— What is needed —
Going through the entries below, copy out each line that contains "sites".

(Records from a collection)
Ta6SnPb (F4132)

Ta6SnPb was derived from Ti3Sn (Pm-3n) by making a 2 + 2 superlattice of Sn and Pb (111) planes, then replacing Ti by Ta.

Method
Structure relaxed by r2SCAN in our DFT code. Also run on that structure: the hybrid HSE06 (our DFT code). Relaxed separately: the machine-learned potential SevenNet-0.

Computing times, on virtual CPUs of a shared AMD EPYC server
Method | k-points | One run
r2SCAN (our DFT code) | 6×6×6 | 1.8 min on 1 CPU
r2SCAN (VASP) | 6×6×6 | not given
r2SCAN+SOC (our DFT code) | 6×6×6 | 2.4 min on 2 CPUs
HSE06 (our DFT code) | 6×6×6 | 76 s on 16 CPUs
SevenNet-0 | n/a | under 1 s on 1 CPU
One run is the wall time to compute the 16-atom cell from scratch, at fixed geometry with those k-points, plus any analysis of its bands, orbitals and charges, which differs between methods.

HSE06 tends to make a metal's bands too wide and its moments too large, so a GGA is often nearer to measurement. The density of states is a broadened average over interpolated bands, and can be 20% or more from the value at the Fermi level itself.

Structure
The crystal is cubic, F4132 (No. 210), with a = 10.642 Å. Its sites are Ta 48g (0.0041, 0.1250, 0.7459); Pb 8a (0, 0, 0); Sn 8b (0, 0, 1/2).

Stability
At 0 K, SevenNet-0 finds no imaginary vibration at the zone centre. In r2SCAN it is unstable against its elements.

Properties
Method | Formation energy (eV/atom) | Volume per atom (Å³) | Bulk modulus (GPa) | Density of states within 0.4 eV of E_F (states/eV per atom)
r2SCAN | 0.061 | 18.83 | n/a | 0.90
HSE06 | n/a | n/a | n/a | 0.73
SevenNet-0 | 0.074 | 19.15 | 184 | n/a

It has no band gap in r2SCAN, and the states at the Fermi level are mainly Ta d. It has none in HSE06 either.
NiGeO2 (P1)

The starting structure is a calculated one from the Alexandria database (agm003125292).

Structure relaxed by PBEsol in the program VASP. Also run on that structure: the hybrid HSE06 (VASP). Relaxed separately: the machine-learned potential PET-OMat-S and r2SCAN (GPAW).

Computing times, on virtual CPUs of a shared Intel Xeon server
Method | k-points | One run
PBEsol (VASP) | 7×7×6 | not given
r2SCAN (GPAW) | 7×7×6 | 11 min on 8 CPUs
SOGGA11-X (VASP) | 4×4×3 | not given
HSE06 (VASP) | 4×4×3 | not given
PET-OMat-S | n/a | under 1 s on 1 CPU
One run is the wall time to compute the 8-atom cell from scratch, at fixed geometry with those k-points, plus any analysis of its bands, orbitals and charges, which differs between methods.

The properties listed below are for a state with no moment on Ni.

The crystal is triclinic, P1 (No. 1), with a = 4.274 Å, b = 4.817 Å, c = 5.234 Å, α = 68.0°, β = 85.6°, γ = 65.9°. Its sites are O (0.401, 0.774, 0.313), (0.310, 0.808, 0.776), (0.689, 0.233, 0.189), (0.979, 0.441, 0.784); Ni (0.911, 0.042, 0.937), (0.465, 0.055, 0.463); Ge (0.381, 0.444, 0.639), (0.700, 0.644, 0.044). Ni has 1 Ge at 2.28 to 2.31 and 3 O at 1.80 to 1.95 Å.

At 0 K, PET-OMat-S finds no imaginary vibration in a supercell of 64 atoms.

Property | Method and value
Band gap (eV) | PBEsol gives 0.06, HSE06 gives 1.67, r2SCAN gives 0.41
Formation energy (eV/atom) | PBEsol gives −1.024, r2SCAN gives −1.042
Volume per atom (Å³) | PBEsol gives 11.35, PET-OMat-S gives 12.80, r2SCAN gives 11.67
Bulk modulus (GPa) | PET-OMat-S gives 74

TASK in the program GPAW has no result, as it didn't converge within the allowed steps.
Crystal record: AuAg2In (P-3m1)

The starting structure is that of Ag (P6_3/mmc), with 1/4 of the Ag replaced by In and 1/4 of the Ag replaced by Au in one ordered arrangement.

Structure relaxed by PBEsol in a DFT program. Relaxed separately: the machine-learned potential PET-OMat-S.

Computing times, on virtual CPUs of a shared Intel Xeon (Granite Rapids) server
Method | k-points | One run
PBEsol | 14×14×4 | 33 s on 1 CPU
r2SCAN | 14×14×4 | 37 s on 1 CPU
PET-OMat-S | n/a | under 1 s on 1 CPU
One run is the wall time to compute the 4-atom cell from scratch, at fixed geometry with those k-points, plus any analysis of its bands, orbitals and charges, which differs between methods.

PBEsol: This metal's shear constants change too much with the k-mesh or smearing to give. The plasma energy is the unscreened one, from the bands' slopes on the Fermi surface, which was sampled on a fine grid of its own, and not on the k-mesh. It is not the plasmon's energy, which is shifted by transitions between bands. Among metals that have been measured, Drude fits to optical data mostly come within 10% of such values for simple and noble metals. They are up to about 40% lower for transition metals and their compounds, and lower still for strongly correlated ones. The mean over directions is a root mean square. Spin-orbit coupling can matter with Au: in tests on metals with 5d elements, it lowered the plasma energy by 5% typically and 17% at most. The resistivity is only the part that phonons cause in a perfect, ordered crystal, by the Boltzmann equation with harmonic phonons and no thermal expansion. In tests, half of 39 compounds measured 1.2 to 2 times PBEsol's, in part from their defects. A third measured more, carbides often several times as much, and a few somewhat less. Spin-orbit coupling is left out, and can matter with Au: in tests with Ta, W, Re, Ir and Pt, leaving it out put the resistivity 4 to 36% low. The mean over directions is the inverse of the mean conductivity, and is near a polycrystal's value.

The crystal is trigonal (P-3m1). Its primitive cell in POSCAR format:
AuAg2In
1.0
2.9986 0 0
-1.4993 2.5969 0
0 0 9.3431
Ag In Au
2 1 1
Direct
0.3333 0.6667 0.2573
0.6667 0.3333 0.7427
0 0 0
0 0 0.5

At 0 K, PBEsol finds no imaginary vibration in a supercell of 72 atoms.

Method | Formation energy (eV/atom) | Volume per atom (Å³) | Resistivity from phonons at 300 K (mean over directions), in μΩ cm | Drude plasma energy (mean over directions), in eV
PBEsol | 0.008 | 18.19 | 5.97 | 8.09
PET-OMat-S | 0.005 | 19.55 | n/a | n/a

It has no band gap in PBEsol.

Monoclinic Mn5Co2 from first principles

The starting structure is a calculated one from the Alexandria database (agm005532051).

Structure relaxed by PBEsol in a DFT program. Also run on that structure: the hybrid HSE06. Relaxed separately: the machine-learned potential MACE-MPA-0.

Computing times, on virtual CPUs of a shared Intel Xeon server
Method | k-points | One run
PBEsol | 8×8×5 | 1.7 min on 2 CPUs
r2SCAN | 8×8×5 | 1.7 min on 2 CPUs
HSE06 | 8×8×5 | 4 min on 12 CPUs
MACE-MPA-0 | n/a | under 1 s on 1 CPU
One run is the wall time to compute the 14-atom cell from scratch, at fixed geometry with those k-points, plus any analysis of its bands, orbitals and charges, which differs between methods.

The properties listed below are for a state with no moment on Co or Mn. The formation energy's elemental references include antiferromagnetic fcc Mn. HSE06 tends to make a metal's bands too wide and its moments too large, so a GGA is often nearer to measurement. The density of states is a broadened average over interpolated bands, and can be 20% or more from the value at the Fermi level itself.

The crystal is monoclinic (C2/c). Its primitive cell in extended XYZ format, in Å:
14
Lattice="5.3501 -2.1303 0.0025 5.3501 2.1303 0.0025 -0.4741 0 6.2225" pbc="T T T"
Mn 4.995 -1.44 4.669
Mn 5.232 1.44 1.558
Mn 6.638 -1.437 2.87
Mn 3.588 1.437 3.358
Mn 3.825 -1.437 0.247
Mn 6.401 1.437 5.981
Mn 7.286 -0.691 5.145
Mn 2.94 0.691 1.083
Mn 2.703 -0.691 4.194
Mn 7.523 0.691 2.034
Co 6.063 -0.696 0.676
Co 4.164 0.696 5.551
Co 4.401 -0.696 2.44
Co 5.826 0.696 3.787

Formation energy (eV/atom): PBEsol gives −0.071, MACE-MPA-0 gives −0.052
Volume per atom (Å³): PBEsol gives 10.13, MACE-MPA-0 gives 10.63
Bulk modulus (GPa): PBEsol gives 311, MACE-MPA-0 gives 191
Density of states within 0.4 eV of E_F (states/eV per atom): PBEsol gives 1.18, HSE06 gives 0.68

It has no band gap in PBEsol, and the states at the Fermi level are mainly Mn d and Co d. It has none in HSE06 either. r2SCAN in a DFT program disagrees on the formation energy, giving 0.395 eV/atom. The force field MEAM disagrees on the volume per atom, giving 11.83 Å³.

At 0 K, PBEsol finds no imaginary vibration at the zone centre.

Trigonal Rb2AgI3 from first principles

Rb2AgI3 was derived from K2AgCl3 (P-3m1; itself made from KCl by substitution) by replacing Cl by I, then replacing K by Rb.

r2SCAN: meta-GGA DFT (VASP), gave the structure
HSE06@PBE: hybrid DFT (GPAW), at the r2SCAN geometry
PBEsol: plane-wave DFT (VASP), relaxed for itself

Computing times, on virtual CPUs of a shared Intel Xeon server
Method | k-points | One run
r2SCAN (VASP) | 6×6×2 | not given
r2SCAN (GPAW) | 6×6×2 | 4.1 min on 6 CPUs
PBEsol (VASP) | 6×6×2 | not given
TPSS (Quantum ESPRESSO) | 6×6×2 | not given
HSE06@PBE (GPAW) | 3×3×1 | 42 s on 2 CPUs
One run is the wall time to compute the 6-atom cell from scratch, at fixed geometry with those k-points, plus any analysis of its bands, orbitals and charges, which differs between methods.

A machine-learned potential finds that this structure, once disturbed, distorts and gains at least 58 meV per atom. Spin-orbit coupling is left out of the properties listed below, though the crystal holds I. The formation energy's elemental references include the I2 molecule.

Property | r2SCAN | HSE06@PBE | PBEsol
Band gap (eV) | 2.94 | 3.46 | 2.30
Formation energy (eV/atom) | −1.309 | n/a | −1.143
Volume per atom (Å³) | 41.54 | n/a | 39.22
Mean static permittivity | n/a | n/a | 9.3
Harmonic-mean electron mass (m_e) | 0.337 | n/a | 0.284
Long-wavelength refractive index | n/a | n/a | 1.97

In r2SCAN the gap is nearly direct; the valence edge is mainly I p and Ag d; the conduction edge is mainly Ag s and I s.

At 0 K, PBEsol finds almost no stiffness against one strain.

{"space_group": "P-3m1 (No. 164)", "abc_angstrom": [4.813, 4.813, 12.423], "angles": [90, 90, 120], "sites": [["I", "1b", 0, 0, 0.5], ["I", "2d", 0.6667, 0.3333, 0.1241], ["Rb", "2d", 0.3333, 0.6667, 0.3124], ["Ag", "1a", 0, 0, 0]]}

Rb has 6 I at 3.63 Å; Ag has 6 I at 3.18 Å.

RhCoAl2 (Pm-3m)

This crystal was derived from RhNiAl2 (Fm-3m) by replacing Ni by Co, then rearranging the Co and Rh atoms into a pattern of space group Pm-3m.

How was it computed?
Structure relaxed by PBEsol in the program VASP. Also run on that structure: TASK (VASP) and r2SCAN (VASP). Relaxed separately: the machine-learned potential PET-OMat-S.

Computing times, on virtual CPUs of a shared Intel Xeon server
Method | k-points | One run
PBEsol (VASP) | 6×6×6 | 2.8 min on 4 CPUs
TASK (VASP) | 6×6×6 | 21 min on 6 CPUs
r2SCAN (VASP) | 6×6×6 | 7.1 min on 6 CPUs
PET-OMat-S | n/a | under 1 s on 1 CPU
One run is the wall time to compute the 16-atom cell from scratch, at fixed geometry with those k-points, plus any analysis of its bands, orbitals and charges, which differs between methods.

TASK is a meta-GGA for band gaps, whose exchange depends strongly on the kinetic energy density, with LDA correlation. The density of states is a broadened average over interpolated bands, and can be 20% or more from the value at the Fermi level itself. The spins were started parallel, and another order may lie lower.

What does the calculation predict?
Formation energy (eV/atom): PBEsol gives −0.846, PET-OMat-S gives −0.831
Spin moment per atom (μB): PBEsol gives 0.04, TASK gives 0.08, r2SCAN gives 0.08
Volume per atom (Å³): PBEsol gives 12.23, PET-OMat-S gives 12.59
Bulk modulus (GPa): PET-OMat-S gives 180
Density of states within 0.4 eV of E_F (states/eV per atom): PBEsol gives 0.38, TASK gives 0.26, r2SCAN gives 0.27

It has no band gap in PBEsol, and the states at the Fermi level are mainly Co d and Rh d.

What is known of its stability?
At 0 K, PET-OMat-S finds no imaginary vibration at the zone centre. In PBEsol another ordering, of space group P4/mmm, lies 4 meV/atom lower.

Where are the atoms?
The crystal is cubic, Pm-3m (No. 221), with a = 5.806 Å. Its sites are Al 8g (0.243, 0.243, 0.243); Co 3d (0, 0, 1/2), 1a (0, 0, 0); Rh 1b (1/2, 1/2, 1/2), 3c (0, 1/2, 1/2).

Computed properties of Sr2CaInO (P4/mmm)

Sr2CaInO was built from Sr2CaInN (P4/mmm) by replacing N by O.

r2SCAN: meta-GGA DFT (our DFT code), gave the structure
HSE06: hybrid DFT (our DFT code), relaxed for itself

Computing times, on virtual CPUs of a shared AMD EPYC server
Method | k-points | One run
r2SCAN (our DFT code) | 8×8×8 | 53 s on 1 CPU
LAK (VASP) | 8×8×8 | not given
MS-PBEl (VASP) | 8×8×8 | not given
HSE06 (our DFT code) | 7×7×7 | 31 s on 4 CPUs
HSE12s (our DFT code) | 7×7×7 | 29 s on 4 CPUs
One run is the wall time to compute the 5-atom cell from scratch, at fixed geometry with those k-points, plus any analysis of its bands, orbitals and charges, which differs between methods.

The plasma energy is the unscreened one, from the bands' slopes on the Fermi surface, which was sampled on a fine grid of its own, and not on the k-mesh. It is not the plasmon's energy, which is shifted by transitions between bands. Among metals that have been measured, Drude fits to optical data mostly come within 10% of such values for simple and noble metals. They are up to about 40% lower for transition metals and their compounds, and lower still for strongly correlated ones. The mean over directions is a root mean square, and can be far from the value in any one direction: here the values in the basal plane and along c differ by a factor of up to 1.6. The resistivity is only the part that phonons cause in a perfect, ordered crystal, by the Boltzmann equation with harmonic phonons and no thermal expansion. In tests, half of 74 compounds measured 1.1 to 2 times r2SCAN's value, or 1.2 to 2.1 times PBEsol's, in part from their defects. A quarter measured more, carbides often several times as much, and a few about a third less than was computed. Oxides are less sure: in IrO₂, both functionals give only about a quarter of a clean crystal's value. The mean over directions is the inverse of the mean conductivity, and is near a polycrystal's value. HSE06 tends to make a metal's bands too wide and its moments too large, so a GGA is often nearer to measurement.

— Answer box —
The crystal is cubic, F4132 (No. 210), with a = 10.642 Å. Its sites are Ta 48g (0.0041, 0.1250, 0.7459); Pb 8a (0, 0, 0); Sn 8b (0, 0, 1/2).
The crystal is triclinic, P1 (No. 1), with a = 4.274 Å, b = 4.817 Å, c = 5.234 Å, α = 68.0°, β = 85.6°, γ = 65.9°. Its sites are O (0.401, 0.774, 0.313), (0.310, 0.808, 0.776), (0.689, 0.233, 0.189), (0.979, 0.441, 0.784); Ni (0.911, 0.042, 0.937), (0.465, 0.055, 0.463); Ge (0.381, 0.444, 0.639), (0.700, 0.644, 0.044). Ni has 1 Ge at 2.28 to 2.31 and 3 O at 1.80 to 1.95 Å.
{"space_group": "P-3m1 (No. 164)", "abc_angstrom": [4.813, 4.813, 12.423], "angles": [90, 90, 120], "sites": [["I", "1b", 0, 0, 0.5], ["I", "2d", 0.6667, 0.3333, 0.1241], ["Rb", "2d", 0.3333, 0.6667, 0.3124], ["Ag", "1a", 0, 0, 0]]}
The crystal is cubic, Pm-3m (No. 221), with a = 5.806 Å. Its sites are Al 8g (0.243, 0.243, 0.243); Co 3d (0, 0, 1/2), 1a (0, 0, 0); Rh 1b (1/2, 1/2, 1/2), 3c (0, 1/2, 1/2).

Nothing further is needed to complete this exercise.